Brief
Each line in the records below, from the one that contains "Within PBE+D3(BJ), ordered" to the one that contains "per V atom.", should be reproduced exactly, the first and last included.
*** Block opens ***
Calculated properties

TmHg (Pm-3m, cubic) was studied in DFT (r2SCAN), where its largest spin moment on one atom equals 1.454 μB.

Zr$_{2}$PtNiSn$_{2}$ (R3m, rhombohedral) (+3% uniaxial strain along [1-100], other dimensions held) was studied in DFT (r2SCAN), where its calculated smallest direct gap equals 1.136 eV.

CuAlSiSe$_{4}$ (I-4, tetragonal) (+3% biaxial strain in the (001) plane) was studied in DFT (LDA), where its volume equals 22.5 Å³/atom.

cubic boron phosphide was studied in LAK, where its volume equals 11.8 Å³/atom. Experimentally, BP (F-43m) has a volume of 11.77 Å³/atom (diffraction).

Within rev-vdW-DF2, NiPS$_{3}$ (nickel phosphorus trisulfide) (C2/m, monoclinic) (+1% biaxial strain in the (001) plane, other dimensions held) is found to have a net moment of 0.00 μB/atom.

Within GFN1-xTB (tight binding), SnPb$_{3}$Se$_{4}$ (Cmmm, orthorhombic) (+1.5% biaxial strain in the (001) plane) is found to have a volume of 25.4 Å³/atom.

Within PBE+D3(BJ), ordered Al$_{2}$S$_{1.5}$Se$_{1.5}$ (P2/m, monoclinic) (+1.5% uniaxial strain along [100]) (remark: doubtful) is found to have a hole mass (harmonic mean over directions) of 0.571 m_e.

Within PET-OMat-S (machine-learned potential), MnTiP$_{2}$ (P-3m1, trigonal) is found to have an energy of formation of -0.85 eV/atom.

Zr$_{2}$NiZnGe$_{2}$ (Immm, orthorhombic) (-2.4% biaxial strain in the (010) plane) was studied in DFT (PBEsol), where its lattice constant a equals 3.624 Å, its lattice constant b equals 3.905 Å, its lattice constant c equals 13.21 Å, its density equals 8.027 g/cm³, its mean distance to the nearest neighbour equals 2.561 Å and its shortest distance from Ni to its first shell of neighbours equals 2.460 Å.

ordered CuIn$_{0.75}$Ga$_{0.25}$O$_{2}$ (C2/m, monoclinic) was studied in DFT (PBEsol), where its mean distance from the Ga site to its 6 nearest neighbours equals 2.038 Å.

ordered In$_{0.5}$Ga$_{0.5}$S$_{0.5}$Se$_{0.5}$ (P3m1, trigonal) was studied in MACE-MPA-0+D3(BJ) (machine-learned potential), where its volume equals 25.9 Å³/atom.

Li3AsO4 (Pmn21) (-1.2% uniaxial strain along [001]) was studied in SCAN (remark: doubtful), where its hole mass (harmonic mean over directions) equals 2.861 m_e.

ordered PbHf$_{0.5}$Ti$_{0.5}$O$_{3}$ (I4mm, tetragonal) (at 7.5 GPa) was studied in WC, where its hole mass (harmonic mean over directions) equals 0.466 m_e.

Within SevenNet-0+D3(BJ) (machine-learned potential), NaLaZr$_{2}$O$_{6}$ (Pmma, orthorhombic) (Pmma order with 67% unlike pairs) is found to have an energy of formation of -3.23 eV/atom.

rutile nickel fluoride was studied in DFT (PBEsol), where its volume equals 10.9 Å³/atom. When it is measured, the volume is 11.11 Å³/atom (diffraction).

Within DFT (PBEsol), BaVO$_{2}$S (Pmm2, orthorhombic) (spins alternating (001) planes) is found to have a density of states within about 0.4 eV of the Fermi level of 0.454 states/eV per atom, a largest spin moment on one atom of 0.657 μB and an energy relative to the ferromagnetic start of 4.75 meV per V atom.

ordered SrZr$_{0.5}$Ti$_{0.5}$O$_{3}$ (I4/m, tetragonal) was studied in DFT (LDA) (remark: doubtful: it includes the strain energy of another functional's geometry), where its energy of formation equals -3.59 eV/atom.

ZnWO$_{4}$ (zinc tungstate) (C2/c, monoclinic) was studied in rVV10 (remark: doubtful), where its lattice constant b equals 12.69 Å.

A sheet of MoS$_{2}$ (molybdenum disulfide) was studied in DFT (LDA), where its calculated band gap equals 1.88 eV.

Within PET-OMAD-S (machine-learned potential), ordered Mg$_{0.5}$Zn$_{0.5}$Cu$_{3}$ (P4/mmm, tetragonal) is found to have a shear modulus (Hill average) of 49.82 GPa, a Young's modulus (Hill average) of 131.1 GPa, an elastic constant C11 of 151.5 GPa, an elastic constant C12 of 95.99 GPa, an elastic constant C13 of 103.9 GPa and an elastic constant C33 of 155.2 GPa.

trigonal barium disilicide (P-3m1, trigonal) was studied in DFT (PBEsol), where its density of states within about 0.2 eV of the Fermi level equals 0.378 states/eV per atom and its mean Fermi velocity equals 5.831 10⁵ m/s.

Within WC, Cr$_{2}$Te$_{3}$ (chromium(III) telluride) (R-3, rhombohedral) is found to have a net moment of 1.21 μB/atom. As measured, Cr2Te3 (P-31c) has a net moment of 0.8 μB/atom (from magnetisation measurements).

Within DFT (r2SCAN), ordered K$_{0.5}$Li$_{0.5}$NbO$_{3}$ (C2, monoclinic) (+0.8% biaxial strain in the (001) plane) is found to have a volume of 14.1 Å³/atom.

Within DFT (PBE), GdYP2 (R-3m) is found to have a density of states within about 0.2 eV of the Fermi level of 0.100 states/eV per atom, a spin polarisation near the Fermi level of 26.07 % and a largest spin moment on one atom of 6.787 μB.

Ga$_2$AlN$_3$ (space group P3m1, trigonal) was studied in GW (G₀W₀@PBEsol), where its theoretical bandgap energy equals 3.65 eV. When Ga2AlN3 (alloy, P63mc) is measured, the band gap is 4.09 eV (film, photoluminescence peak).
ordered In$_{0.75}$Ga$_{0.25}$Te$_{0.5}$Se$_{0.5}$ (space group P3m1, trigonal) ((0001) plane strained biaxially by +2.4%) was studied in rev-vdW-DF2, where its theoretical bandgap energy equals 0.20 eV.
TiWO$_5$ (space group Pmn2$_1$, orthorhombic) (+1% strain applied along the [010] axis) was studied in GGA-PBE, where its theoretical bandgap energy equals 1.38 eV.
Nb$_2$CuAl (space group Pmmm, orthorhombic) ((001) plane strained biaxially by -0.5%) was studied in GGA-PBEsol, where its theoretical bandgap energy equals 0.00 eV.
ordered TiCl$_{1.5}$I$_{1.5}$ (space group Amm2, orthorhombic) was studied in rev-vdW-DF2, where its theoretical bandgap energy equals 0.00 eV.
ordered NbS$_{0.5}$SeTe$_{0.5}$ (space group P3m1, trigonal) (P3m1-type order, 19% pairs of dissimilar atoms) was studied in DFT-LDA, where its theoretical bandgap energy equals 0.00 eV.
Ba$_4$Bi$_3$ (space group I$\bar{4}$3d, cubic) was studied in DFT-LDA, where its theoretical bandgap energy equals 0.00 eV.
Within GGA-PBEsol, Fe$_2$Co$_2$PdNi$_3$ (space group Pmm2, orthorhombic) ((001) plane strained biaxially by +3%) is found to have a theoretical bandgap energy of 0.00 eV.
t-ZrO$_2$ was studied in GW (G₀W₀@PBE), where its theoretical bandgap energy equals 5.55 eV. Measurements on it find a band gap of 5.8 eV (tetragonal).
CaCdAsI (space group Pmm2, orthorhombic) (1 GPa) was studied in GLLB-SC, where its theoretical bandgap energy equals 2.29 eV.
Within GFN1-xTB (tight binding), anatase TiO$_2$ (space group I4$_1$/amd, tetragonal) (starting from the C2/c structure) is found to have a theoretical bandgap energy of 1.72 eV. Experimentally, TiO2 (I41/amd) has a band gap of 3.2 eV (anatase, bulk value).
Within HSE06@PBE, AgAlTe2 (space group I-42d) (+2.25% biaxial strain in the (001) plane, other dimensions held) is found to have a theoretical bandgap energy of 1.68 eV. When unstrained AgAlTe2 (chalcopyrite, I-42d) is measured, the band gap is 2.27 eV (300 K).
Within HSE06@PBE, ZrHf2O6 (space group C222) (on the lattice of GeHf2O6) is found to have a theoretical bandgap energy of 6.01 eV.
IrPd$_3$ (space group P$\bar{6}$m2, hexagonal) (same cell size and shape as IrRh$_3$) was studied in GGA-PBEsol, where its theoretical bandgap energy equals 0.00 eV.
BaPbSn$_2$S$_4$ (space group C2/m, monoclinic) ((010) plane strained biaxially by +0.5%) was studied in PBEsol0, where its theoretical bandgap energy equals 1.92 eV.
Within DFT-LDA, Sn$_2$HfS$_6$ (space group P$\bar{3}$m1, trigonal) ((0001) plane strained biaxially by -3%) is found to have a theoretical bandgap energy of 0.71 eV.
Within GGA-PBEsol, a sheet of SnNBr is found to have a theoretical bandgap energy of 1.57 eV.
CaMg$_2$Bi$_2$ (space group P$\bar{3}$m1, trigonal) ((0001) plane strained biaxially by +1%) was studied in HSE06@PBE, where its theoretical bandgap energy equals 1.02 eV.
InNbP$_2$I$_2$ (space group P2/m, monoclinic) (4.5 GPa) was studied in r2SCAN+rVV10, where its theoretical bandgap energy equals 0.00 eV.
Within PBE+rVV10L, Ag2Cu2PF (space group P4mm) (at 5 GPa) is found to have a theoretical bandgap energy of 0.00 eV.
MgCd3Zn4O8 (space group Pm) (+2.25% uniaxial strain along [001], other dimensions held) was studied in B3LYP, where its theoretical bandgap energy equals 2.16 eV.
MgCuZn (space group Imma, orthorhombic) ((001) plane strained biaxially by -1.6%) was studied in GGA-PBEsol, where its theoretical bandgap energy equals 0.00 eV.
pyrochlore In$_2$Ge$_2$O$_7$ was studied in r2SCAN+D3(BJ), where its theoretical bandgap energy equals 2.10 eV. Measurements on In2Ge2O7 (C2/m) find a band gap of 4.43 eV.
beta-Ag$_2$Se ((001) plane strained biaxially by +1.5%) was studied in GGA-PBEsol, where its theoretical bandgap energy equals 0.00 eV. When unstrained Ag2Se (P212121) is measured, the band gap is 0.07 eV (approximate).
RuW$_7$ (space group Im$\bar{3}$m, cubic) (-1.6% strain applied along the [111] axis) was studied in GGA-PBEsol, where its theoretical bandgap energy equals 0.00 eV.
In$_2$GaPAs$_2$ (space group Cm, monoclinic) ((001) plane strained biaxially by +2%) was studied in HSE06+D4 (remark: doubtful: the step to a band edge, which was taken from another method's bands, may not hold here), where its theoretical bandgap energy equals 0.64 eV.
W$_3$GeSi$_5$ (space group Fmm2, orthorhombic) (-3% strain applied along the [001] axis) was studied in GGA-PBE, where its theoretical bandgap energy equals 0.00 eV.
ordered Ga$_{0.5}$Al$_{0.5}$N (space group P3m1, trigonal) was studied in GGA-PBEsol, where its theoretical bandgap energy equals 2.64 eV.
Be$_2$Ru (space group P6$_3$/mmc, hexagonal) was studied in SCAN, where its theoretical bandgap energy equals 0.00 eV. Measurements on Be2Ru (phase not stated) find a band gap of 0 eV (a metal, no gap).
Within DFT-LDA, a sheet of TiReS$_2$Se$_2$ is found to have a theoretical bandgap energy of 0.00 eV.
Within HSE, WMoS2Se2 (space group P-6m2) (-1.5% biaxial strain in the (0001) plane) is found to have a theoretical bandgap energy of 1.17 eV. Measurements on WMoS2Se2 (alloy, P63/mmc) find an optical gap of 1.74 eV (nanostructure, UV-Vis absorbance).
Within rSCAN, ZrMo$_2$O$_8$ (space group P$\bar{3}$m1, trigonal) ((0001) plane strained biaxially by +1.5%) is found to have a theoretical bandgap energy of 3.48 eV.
*** Block closes ***
Response
Within PBE+D3(BJ), ordered Al$_{2}$S$_{1.5}$Se$_{1.5}$ (P2/m, monoclinic) (+1.5% uniaxial strain along [100]) (remark: doubtful) is found to have a hole mass (harmonic mean over directions) of 0.571 m_e.

Within PET-OMat-S (machine-learned potential), MnTiP$_{2}$ (P-3m1, trigonal) is found to have an energy of formation of -0.85 eV/atom.

Zr$_{2}$NiZnGe$_{2}$ (Immm, orthorhombic) (-2.4% biaxial strain in the (010) plane) was studied in DFT (PBEsol), where its lattice constant a equals 3.624 Å, its lattice constant b equals 3.905 Å, its lattice constant c equals 13.21 Å, its density equals 8.027 g/cm³, its mean distance to the nearest neighbour equals 2.561 Å and its shortest distance from Ni to its first shell of neighbours equals 2.460 Å.

ordered CuIn$_{0.75}$Ga$_{0.25}$O$_{2}$ (C2/m, monoclinic) was studied in DFT (PBEsol), where its mean distance from the Ga site to its 6 nearest neighbours equals 2.038 Å.

ordered In$_{0.5}$Ga$_{0.5}$S$_{0.5}$Se$_{0.5}$ (P3m1, trigonal) was studied in MACE-MPA-0+D3(BJ) (machine-learned potential), where its volume equals 25.9 Å³/atom.

Li3AsO4 (Pmn21) (-1.2% uniaxial strain along [001]) was studied in SCAN (remark: doubtful), where its hole mass (harmonic mean over directions) equals 2.861 m_e.

ordered PbHf$_{0.5}$Ti$_{0.5}$O$_{3}$ (I4mm, tetragonal) (at 7.5 GPa) was studied in WC, where its hole mass (harmonic mean over directions) equals 0.466 m_e.

Within SevenNet-0+D3(BJ) (machine-learned potential), NaLaZr$_{2}$O$_{6}$ (Pmma, orthorhombic) (Pmma order with 67% unlike pairs) is found to have an energy of formation of -3.23 eV/atom.

rutile nickel fluoride was studied in DFT (PBEsol), where its volume equals 10.9 Å³/atom. When it is measured, the volume is 11.11 Å³/atom (diffraction).

Within DFT (PBEsol), BaVO$_{2}$S (Pmm2, orthorhombic) (spins alternating (001) planes) is found to have a density of states within about 0.4 eV of the Fermi level of 0.454 states/eV per atom, a largest spin moment on one atom of 0.657 μB and an energy relative to the ferromagnetic start of 4.75 meV per V atom.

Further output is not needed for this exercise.